Soft Language Clustering for Multilingual Model Pre-training
This addresses performance gaps in multilingual AI for languages with limited data or distant typology, representing an incremental improvement over existing methods.
The paper tackled the problem of multilingual pre-trained language models underperforming when target languages are typologically distant or data is limited, by proposing XLM-P which uses contextual prompts to encode instances conditionally, resulting in consistent performance improvements on XTREME tasks and substantial advantages for low-resource languages.

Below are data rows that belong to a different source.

Simulation summary

Formula, Space group, System, Method, Result, experiment
CaTaN2, R-3m, -, r2SCAN, ρ_calc 8.61 g/cm3; ΔE vs. competing phases 14 meV/atom; cohesive energy 6.32 eV per atom; Fermi-level density of states 0.31 per eV per atom, -
TaZr2CN2, P-3m1, -, r2SCAN, ρ_calc 9.42 g/cm3; cohesive energy 7.44 eV per atom; Fermi-level density of states 0.29 per eV per atom, -
W2Hg2TeSe3, P3m1, -, r²SCAN+rVV10, ρ_calc 10.13 g/cm3; ΔE vs. competing phases 58 meV/atom; cohesive energy 3.94 eV per atom, -
Na2BeCl4 (sodium tetrachloroberyllate), Pc, -, r2SCAN, ρ_calc 2.01 g/cm3; ΔE vs. competing phases 49 meV/atom, -
ScU2B6C3, P6/mmm, -, r2SCAN, ρ_calc 8.16 g/cm3; ΔE vs. competing phases -38 meV/atom; cohesive energy 6.84 eV per atom; Fermi-level density of states 0.42 per eV per atom, -
SnInSbO6, P312, -, r2SCAN, ρ_calc 6.81 g/cm3; ΔE vs. competing phases 53 meV/atom; cohesive energy 4.52 eV per atom, -
ScLiC2, Immm, -, r2SCAN, ρ_calc 2.75 g/cm3; ΔE vs. competing phases 131 meV/atom; cohesive energy 5.44 eV per atom; Fermi-level density of states 0.36 per eV per atom, -
CaCuBi, P63/mmc, -, r2SCAN, ρ_calc 6.97 g/cm3; cohesive energy 3.33 eV per atom; Fermi-level density of states 0.027 per eV per atom, -
Mo2Th2C3, C2/m, -, PBEsol, ρ_calc 10.50 g/cm3; Fermi-level density of states 0.35 per eV per atom, -
FeCrTi2, Fm-3m, -, r2SCAN, ρ_calc 6.14 g/cm3; ΔE vs. competing phases 76 meV/atom; cohesive energy 4.42 eV per atom; Fermi-level density of states 0.84 per eV per atom, -
V2BiSmO8, I-4, -, r2SCAN, ρ_calc 6.49 g/cm3; ΔE vs. competing phases 10 meV/atom, -
GaInCdTe4, I-4, -, r²SCAN+rVV10, ρ_calc 5.75 g/cm3; ΔE vs. competing phases 10 meV/atom; cohesive energy 2.88 eV per atom, -
MgLi3B4, P-6m2, -, r2SCAN, ρ_calc 1.51 g/cm3; ΔE vs. competing phases 68 meV/atom; cohesive energy 4.04 eV per atom; Fermi-level density of states 0.26 per eV per atom, -
BaCN2 (barium carbodiimide), P63/mmc, -, PBEsol, ρ_calc 3.80 g/cm3, "BaCN2 (orthorhombic, Pn21a or Pnma): density 3.11 g/cm³ (single crystal, X-ray density, X-ray diffraction)"
LuOAt, P21/m, -, r²SCAN+D4, ρ_calc 7.89 g/cm3, -
RhNbGe, F-43m, -, r2SCAN, ρ_calc 8.51 g/cm3; cohesive energy 5.90 eV per atom, -
Ta4Zn3Mg5O18, P3, without spin polarization, r²SCAN+rVV10, ρ_calc 6.86 g/cm3; cohesive energy 6.14 eV per atom, -
RuNi2Y4I2, P-3m1, -, r²SCAN+rVV10, ρ_calc 6.11 g/cm3; ΔE vs. competing phases 68 meV/atom; cohesive energy 4.79 eV per atom; Fermi-level density of states 0.77 per eV per atom, -
ScCoSi2, Cmcm, -, r²SCAN+rVV10, ρ_calc 4.53 g/cm3; ΔE vs. competing phases 59 meV/atom; cohesive energy 5.38 eV per atom; Fermi-level density of states 0.45 per eV per atom, -
NiTeO4, Cmmm, -, r²SCAN+rVV10, ρ_calc 6.43 g/cm3; ΔE vs. competing phases 22 meV/atom; cohesive energy 4.30 eV per atom, -
HgSi2O4, Imma, -, r2SCAN, ρ_calc 4.68 g/cm3; ΔE vs. competing phases 47 meV/atom; cohesive energy 5.57 eV per atom, -
LiAsF6 (lithium hexafluoroarsenate(V)), Fm-3m, -, r2SCAN, ρ_calc 3.06 g/cm3; ΔE vs. competing phases 15 meV/atom, -
NaSbTe2, R-3m, -, optB86b-vdW, ρ_calc 5.28 g/cm3, "NaSbTe2 (cubic, Fm-3m): density 5.24 g/cm³ (X-ray density, metastable, quenched)"
BeV2C2, P-3m1, -, r2SCAN, ρ_calc 5.05 g/cm3; cohesive energy 6.14 eV per atom; Fermi-level density of states 0.42 per eV per atom, -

DFT results

Sc4PAs3 [Cmmm], -1.5% uniaxial strain along [010] | r2SCAN-L | density of states within about 0.2 eV of the Fermi energy: 0.116 states/eV per atom
tetragonal VAu₄ [I4/mmm], -3% biaxial strain in the (001) plane | rSCAN | density of states within about 0.2 eV of the Fermi energy: 0.580 states/eV per atom
NbPd2 [Immm], -1% biaxial strain in the (100) plane | DFT-LDA | density of states within about 0.2 eV of the Fermi energy: 0.626 states/eV per atom | avg. Fermi velocity vF: 5.227 10⁵ m/s
orthorhombic Sr₂Au₂ZnSi₅ [Amm2], +1% uniaxial strain along [100], other dimensions held | DFT-LDA | density of states within about 0.2 eV of the Fermi energy: 0.356 states/eV per atom | E_strain: 0.661 meV/atom | uniaxial stress (tension positive): 1.169 GPa
tetragonal MgWRu₂ [P4/mmm] | optB88-vdW | density of states within about 0.2 eV of the Fermi energy: 0.404 states/eV per atom | avg. Fermi velocity vF: 4.032 10⁵ m/s
trigonal SrIr₂O₆ [P-31m], +5.4% shear strain between [11-20] and [1-100] | DFT (PBEsol) | density of states within about 0.2 eV of the Fermi energy: 0.897 states/eV per atom | maximum site-projected spin moment: 0.000 μ_B | E_strain: 4.456 meV/atom | shear stress: 1.941 GPa | spin polarization near EF: 2.22 %
orthorhombic WTaNbMo₃ [Cmm2] | r2SCAN+rVV10 | density of states within about 0.2 eV of the Fermi energy: 0.496 states/eV per atom | polarization-averaged intraband plasma energy: 7.035 eV | direction-averaged ρλ: 8.493 10⁻¹⁶ Ω m²
orthorhombic Zn₃SnS₂Se₂ [Cmmm] | DFT (PBEsol) | density of states within about 0.2 eV of the Fermi energy: 0.165 states/eV per atom | G_VRH: 35.95 GPa | Young's modulus (Voigt–Reuss–Hill average): 93.62 GPa | Poisson's ratio (Voigt–Reuss–Hill average): 0.302 | aggregate compressional wave velocity VP: 4.636 km/s | polycrystalline transverse sound velocity: 2.470 km/s
tetragonal CaZnGa₂Al [I-4m2] | r2SCAN+SOC | density of states within about 0.2 eV of the Fermi energy: 0.190 states/eV per atom
cubic HfScTa₄ [F-43m] | r2SCAN meta-GGA | density of states within about 0.2 eV of the Fermi energy: 2.178 states/eV per atom | polarization-averaged intraband plasma energy: 4.213 eV | direction-averaged ρλ: 7.321 10⁻¹⁶ Ω m²
Mg2ZrTaN4 [P2/m] | vdW-DF-cx | density of states within about 0.2 eV of the Fermi energy: 0.205 states/eV per atom
rhombohedral molybdenum(IV) selenide [R-3m] | r2SCAN+rVV10 | density of states within about 0.2 eV of the Fermi energy: 0.308 states/eV per atom | avg. Fermi velocity vF: 3.796 10⁵ m/s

{"formula": "wurtzite AlN", "sg": "P63mc", "case": "+1.5% biaxial strain in the (0001) plane, other dimensions held", "xc": "GW (G0W0 from PBE)", "calculated smallest direct gap [eV]": 5.647, "experiment": "unstrained AlN (adamantine, P63mc): band gap = 6.2 eV (300 K)"}
{"formula": "rutile SnO2", "sg": "P42/mnm", "xc": "GGA-PBEsol", "density [g/cm³]": 6.850, "mean distance to the nearest neighbour [Å]": 2.066, "lattice constant a [Å]": 4.769, "lattice constant c [Å]": 3.212, "mean distance from the Sn site to its 6 nearest neighbours [Å]": 2.069, "experiment": "density = 6.95 g/cm³ (298 K), a = 4.74, c = 3.187 Å (powder, room-temperature XRD)"}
Calculated properties

Task: estimate the DFT-PBEsol result for C incorporated on the In sublattice in zincblende indium monoarsenide in F$\bar{4}$3m (defect charge of +1) (remark: from a small supercell, whose images affect the defect strongly).
Answer: C–As distance to the 4 nearest As neighbors 2.11 Å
Computed values

HSE06 run on SnInPd (#216) (remark: without LO-TO splitting) finished: top zone-centre optical mode = 146 cm^-1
Computed values

HSE12 run on tetragonal Ag₂CdSiS₄ [No. 121], (100) face, film thickness 13.8 Å finished: ionization energy = 6.90 eV
MACE-MPA-0 (machine-learned potential) run on monoclinic MgPb₄Se₅ [No. 12] finished: formation energy = -0.68 eV per atom
HISS run on MnTeMoO₆, neutral Mn vacancy (VMn) in a sheet, 36-site supercell (remark: doubtful) finished: ionization energy = 8.33 eV
TASK run on Y₃NiIn₅, (101̄0)-oriented film, thickness ≈ 13 Å, indices referred to the ordered cell, Tl substituted for the outermost In (remark: doubtful: the run may have ended in a false, metastable or unconverged electronic or spin state) finished: work function = 3.22 eV
r2SCAN+rVV10 run on Cr2Mn [P-3m1], (10-10) surface, 10.2 Å film finished: work function = 4.36 eV
PET-OMat-S (machine-learned potential) run on cubic BeCd₃S₄ [No. 215], As-for-S substitution (AsS), on 1 of 16 sublattice sites finished: substitution energy = 2.09 eV
PBEsol+D3 run on Li4OBrCl [Cmcm] finished: electron effective mass = 0.44 electron masses
DFT-LDA run on rhombohedral PtNi₃ [No. 166], (112̄0) face, film thickness 3.9 Å finished: magnetic moment = 0.66 μB per atom
r2SCAN meta-GGA run on trigonal Pt₂In₃ [No. 164], Au-for-Pt substitution (AuPt), on 1 of 18 sublattice sites finished: density of states within about 0.4 eV of the Fermi level = 0.213 states/eV per atom
DFT-LDA run on trigonal TaPt₂Se₆ [No. 164], Nb-for-Ta substitution (NbTa), on 1 of 4 sublattice sites finished: density of states within about 0.4 eV of the Fermi level = 0.297 states/eV per atom
r2SCAN meta-GGA run on trigonal W₃VS₅Se₃ [No. 156] finished: density of states within about 0.4 eV of the Fermi level = 0.107 states/eV per atom, spin polarisation near the Fermi level = -39.76 %, largest spin moment on one atom = 0.959 μB
SevenNet-l3i5 (machine-learned potential) run on cubic ordered Nb₃Se₀.₇₅S₀.₂₅ [No. 202] finished: shear modulus (Hill average) = 57.24 GPa, Young's modulus (Hill average) = 156.2 GPa, highest zone-centre vibration of the computed cell = 239.5 cm⁻¹, energy of mixing from Nb3S and Nb3Se in the Pm-3n structure = -1.575 meV/atom, Poisson's ratio (Hill average) = 0.365, longitudinal speed of sound in a polycrystal = 5.623 km/s
DFT (PBEsol) run on LaGa2Ge2 [P-3m1], (11-20) surface, 8.8 Å film finished: density of states within about 0.2 eV of the Fermi level = 0.544 states/eV per atom
HISS run on orthorhombic VAl₂ [No. 70], Ge-for-Al substitution (Ge(Al)) (next to 8 Al and 4 V), on 1 of 32 sublattice sites (remark: doubtful: the cell isn't fully relaxed) finished: density of states within about 0.4 eV of the Fermi level = 0.265 states/eV per atom
HSE06 hybrid DFT run on monoclinic Na₃VBr₆ [No. 5], (100) face, film thickness 13.4 Å finished: computed band gap = 2.13 eV
r2SCAN meta-GGA run on tetragonal SrAu₂Sn₂ [No. 129], (100) face, film thickness 9.3 Å finished: mean distance to the nearest neighbour = 2.861 Å, distance between the film's outermost nuclei = 7.988 Å, shortest distance between two atoms = 2.718 Å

| Compound | Space group | Case | Functional | Remark | Substitution energy [eV] |
|---|---|---|---|---|---|
| 1T-titanium disulfide | No. 164 | cobalt atom occupying a titanium lattice site (Co_{Ti}), 1/9 substitution | r²SCAN+rVV10 | - | 4.1 |
| hexagonal BaCu2Al3 | No. 191 | palladium atom occupying a copper lattice site (Pd_{Cu}), 1/12 substitution | r2SCAN meta-GGA | - | -1.2 |
| cubic Ni4AgIn | No. 216 | gold atom occupying a nickel lattice site (Au_{Ni}), 1/16 substitution | DFT-LDA | not the ground state; doubtful: it includes the strain energy of another functional's geometry | 0.4 |
| Ag3AuSe2 | I4132 | Hg substituting for Au, 1 in 4 | r2SCAN meta-GGA | doubtful | 0.8 |
| tetragonal KTaN2 | No. 122 | carbon atom occupying a nitrogen lattice site (C_{N}), 1/16 substitution | HSE06 hybrid DFT | doubtful: it includes the strain energy of another functional's geometry | 4.0 |
| CsSiTe3 | Cc | Bi substituting for Si (site 1 of 2), 1 in 8 | r2SCAN meta-GGA | - | 1.0 |
| 4H-barium ruthenate | - | iron atom occupying a ruthenium lattice site (Fe_{Ru}), 1/8 substitution | DFT (PBEsol) | doubtful | -0.8 |
| rhombohedral NaScIn2Cl6 | No. 146 | bromine atom occupying a chlorine lattice site (Br_{Cl}) (next to 1 Na and 1 Sc), 1/18 substitution | vdW-DF3-opt1 | doubtful: it includes the strain energy of another functional's geometry | 0.4 |
| orthorhombic Y2Ir4NiGa3 | No. 21 | aluminum atom occupying a gallium lattice site (Al_{Ga}) (4-fold site), 1/9 substitution | r2SCAN meta-GGA | - | -0.5 |
| trigonal Y3RhIn2Al3 | No. 157 | silicon atom occupying an aluminum lattice site (Si_{Al}), 1/9 substitution | DFT-LDA | doubtful: it includes the strain energy of another functional's geometry | 0.0 |
| monoclinic Mg2Hg2ZnS5 | No. 8 | iodine atom occupying a sulfur lattice site (I_{S}) (next to 2 Hg, 1 Mg and 1 Zn), 1/15 substitution | DFT (PBEsol) | - | 1.1 |
| TaCoCuAl | P4mm | Au substituting for Co, 1 in 8 | SevenNet-l3i5 (machine-learned potential) | - | 1.2 |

First-principles data

crystal & space group & system & theory & remark & result \\
\hline
Ni$_{3}$CoSi$_{8}$ & Pm$\bar{3}$m & uniaxial [110] strain of -1.5% & r2SCAN & - & V/N 12.7 Å3/atom \\
Zn$_{2}$MgO$_{3}$ & P$\bar{3}$m1 & - & LDA & doubtful: it includes the strain energy of another functional's geometry & total energy with respect to the Imm2 structure 23.25 meV atom⁻¹ \\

Calculated properties

Crystal	Space group	Functional	Width of the transparency window above the lowest plasmon [eV]	Spectral bandwidth of optical hyperbolicity [eV]	Chroma √(a*² + b*²)	Perceptual lightness L*	a*	Colour coordinate b*
BaPdP (barium palladium phosphide)	#194	r2SCAN	0.00	0.56	10	74	-3	9
Ba2CuHg	Fm-3m	r2SCAN	0.00	0.00	12	71	-3	-11
KNb$_2$O$_5$ (potassium niobium oxide)	#141	r2SCAN	0.04	0.40	32	46	30	11
TeI4F2	I4/mmm	r2SCAN	0.90	1.88	4	83	-3	2
CaPtN (calcium platinum nitride)	#187	r2SCAN+rVV10	0.27	3.14	1	74	0.00	-1
Li$_2$Au intermetallic	#225	r2SCAN	0.16	0.00	29	88	-7	28
SrY$_4$Se$_5$ (strontium yttrium selenide)	#166	r2SCAN+rVV10	0.00	0.00	61	72	13	59
LiMgPtGe (lithium magnesium platinum germanide)	#216	r2SCAN	0.00	0.00	41	53	37	-17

Calculated properties

r2SCAN run on Pd6PH2 (space group P4/mmm) finished: mean atomic volume = 12.2 Å3/atom
HSE06 run on cubic Zr3N4 finished: mean atomic volume = 10.9 Å3/atom [experimental value: volume 10.94 Å³/atom (diffraction)]
r²SCAN+rVV10 run on LiCuIn2Te4 (space group #121) finished: mean atomic volume = 31.0 Å3/atom
r2SCAN run on Cs3Li2ScCl2F6 (space group P-3m1) finished: mean atomic volume = 21.2 Å3/atom
r²SCAN+D4 run on SbSe (space group #164) finished: mean atomic volume = 28.3 Å3/atom
r²SCAN+rVV10 run on Cs2MgGeTe4 (space group #70) finished: mean atomic volume = 40.4 Å3/atom
r2SCAN run on Li3Nb4O12 (space group #1) finished: mean atomic volume = 11.3 Å3/atom
r2SCAN run on RuRh2Si4 (space group I41/a) finished: mean atomic volume = 14.3 Å3/atom
r2SCAN run on Pd3TeO6 (space group #12) finished: mean atomic volume = 12.7 Å3/atom
r2SCAN run on Sb2O3F3 (space group #155) finished: mean atomic volume = 14.4 Å3/atom
PBEsol run on Ta2WB4 (space group #44) finished: mean atomic volume = 9.9 Å3/atom
r²SCAN+rVV10 run on KAlO2 (space group #61) finished: mean atomic volume = 14.1 Å3/atom [experimental value: volume 14.35 Å³/atom (diffraction)]
r2SCAN run on LiCoB4 (space group #65) finished: mean atomic volume = 8.1 Å3/atom
PBEsol run on DyScRhAg (space group #216) finished: mean atomic volume = 19.3 Å3/atom
r2SCAN run on In3O (space group I4/mmm) finished: mean atomic volume = 22.6 Å3/atom
r²SCAN+rVV10 run on laitakarite (Bi4Se2S) finished: mean atomic volume = 29.9 Å3/atom
r2SCAN run on Gd2O3 (space group C2/m) finished: mean atomic volume = 14.4 Å3/atom [experimental value: Gd2O3 (Ia-3): volume 15.80 Å³/atom (293 K, diffraction)]
HSE06 run on La2Zr3N6 (space group C2/m) finished: mean atomic volume = 15.2 Å3/atom
r2SCAN run on Dy2Ir3Al (space group #166) finished: mean atomic volume = 17.7 Å3/atom
r²SCAN+U run on Mg3FeAlGeO8 (space group #160) finished: mean atomic volume = 10.0 Å3/atom
r²SCAN+rVV10 run on Zn5(CN2)4(OH)F (space group #44) finished: mean atomic volume = 12.8 Å3/atom
r2SCAN run on Ti2NbWC4 (space group #65) finished: mean atomic volume = 10.4 Å3/atom
r2SCAN run on Co3Mn10N13 (space group #12) finished: mean atomic volume = 8.8 Å3/atom
r²SCAN+D4 run on LiSc(TeO3)2 (space group #146) finished: mean atomic volume = 15.1 Å3/atom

crystal; case; method; remark; ¹⁷O quadrupole coupling constant (C_Q) [MHz]; η_Q
low-density non-crystalline InGaZnO4 (mass density 5.53 g/cm³); O atom (bonded to 3 Ga at 1.85 to 1.93 Å), non-defective cell, melt-quench realization 3; r2SCAN; "such values missed their lab check; a learned potential made the glass"; 5.99; 0.31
Simulation summary

- NbFe4Zn (F-43m): r²SCAN electron occupation of the 4d subshell per niobium atom 4.5, Nb 4d-band center vs. EF (occupied states) -2.59 eV, electron occupation of the 3d subshell per iron atom 6.8, Fe 3d-band center vs. EF (occupied states) -2.43 eV, electron occupation of the 3d subshell per zinc atom 9.9, Zn 3d-band center vs. EF (occupied states) -7.27 eV
- UC10O2N2H10Cl4 (P-1): r2SCAN+rVV10 electron occupation of the 2p subshell per nitrogen atom 3.4, barycentre of the filled part of the N 2p band referenced to the valence band edge Ev -6.71 eV, electron occupation of the 1s subshell per hydrogen atom 0.6, barycentre of the filled part of the H 1s band referenced to the valence band edge Ev -6.11 eV, electron occupation of the 6d subshell per uranium atom 1.8, barycentre of the filled part of the U 6d band referenced to the valence band edge Ev -2.56 eV
- Re2SbO6 (C2/c): r²SCAN electron occupation of the 5d subshell per rhenium atom 4.5, Re 5d-band center vs. EF (occupied states) -5.08 eV, electron occupation of the 5s subshell per antimony atom 1.6, Sb 5s-band center vs. EF (occupied states) -7.79 eV, electron occupation of the 5p subshell per antimony atom 1.4, Sb 5p-band center vs. EF (occupied states) -5.47 eV
- La3Ru2B2N3 (I4/mmm): r²SCAN electron occupation of the 2p subshell per boron atom 2.0, B 2p-band center vs. EF (occupied states) -4.20 eV, electron occupation of the 2p subshell per nitrogen atom 3.9, N 2p-band center vs. EF (occupied states) -3.12 eV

With DFT-r2SCAN, we obtain for hexagonal Sm (samarium) (P63/mmc, No. 194) a lowest q = 0 optical phonon frequency ν_opt (minus sign if imaginary) of 56.23 cm⁻¹.
Calculations on triclinic Mn2FeVO6 (P-1, No. 2) with DFT-r2SCAN yield a net spin moment of 0.00 μB/atom.
With GFN1-xTB (tight binding), we obtain for Ti3VC2N2 (Cm) (-3.6% biaxial strain in the (001) plane, other dimensions held) a strain energy of 44.76 meV per atom and a mean in-plane stress σ∥ (positive = tensile) of -24.82 GPa.
Calculations on InN (F-43m) with rSCAN (remark: without LO-TO splitting) yield a top zone-centre optical mode of 457 cm⁻¹. Experimentally, InN (F-43m) has a highest zone-centre phonon of 457 cm⁻¹ (film, Raman scattering).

Calculated properties

Compound & Space group & Case & Functional & Volume [Å³/atom] \\
\hline
kesterite ZnAg$_2$SiS$_4$ & - & +1.6% uniaxial strain along [110] & r2SCAN meta-GGA & 20.9 \\
GaIn$_5$AsPSb$_4$ & Cm, No. 8 & -0.5% uniaxial strain along [100] & r2SCAN meta-GGA & 31.2 \\
ZnCd$_2$BeS$_4$ & R3m, No. 160 & -2.4% uniaxial strain along [11-20] & DFT (PBEsol) & 20.3 \\
CsK2InCl6 & R3 & - & PET-OMat-S (machine-learned potential) & 36.0 \\
GaAl$_6$P$_3$As$_4$ & R3m, No. 160 & - & SevenNet-l3i5 (machine-learned potential) & 22.3 \\
ZrLu$_3$ & Pm-3m, No. 221 & - & SOGGA & 25.5 \\
NbZnF$_6$ & P312, No. 149 & at 15 GPa & DFT (PBEsol) & 10.7 \\
TiBaAs$_2$O$_8$ & P-3, No. 147 & - & r2SCAN meta-GGA & 14.4 \\
PdPtTa$_2$ & Cmmm, No. 65 & +1% biaxial strain in the (001) plane & HSE06 hybrid DFT & 16.2 \\
Pt$_3$Rh$_2$La & Cmmm, No. 65 & - & BEEF-vdW & 18.8 \\
TeSe3O8 & Ama2 & -3% uniaxial strain along [010] & r2SCAN+rVV10+SOC & 14.6 \\
Sn$_2$Ge$_2$STe$_3$ & R3m, No. 160 & - & SevenNet-0 (machine-learned potential) & 29.3 \\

Calculated properties

Formula & Space group & Case & Theory & Result \\
\hline
FeB-type LaSi & Pnma & (001) surface, 8.9 Å film & PBE+D3 & density of states N(E) averaged over approximately E$_F$ ± 0.2 eV 0.896 states/eV per atom \\
MoCrSi$_2$ & No. 4 & - & PBE & density of states N(E) averaged over approximately E$_F$ ± 0.2 eV 0.777 states/eV per atom; spin polarization around the Fermi energy 14.35 %; highest spin moment of any atom 1.060 μ_B \\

compound & space group & theory & hole mass (harmonic mean over directions) [m_e] \\
\hline
Cd$_{4}$SeTe$_{3}$ & P3m1 & GGA-PBEsol & 0.130 \\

hybrid DFT (HSE06) predicts that a substitutional Ge impurity at the Sb site in aluminum antimonide (space group #216) (charge -1) has an isotropic on-site force constant of Ge of 10.2 eV/Å². DFT-PBEsol predicts that a substitutional Ge impurity at the Si site in β-silicon carbide (neutral) has an isotropic on-site force constant of Ge of 24.0 eV/Å². DFT (r2SCAN) gives Ge on B's site in BN (space group F-43m) (charge +1) an isotropic on-site force constant of Ge of 48.7 eV/Å². hybrid DFT (HSE06) predicts that Ge on In's site in bixbyite In2O3 (space group Ia-3) (S6-symmetric In site, charge +1) has an on-site spring constant k$_{min}$ of germanium in the most compliant direction of 17.1 eV/Å², an on-site force constant of Ge along the intermediate principal axis of 22.6 eV/Å² and an on-site IFC of Ge (stiffest axis) of 22.6 eV/Å². DFT-PBEsol gives Ge on As's site in zinc-blende InAs (space group F-43m) (charge -1) (remark: the host's gap nearly or wholly closes in this functional) an isotropic on-site force constant of Ge of 9.8 eV/Å². DFT (r2SCAN) predicts that a substitutional Ge impurity at the Be site in bromellite (beryllium oxide) (charge +2) has an on-site spring constant k$_{min}$ of germanium in the most compliant direction of 39.3 eV/Å², an on-site force constant of Ge along the intermediate principal axis of 45.3 eV/Å² and an on-site IFC of Ge (stiffest axis) of 45.3 eV/Å².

Multilingual pre-trained language models have demonstrated impressive (zero-shot) cross-lingual transfer abilities, however, their performance is hindered when the target language has distant typology from source languages or when pre-training data is limited in size. In this paper, we propose XLM-P, which contextually retrieves prompts as flexible guidance for encoding instances conditionally. Our XLM-P enables (1) lightweight modeling of language-invariant and language-specific knowledge across languages, and (2) easy integration with other multilingual pre-training methods. On the tasks of XTREME including text classification, sequence labeling, question answering, and sentence retrieval, both base- and large-size language models pre-trained with our proposed method exhibit consistent performance improvement. Furthermore, it provides substantial advantages for low-resource languages in unsupervised sentence retrieval and for target languages that differ greatly from the source language in cross-lingual transfer.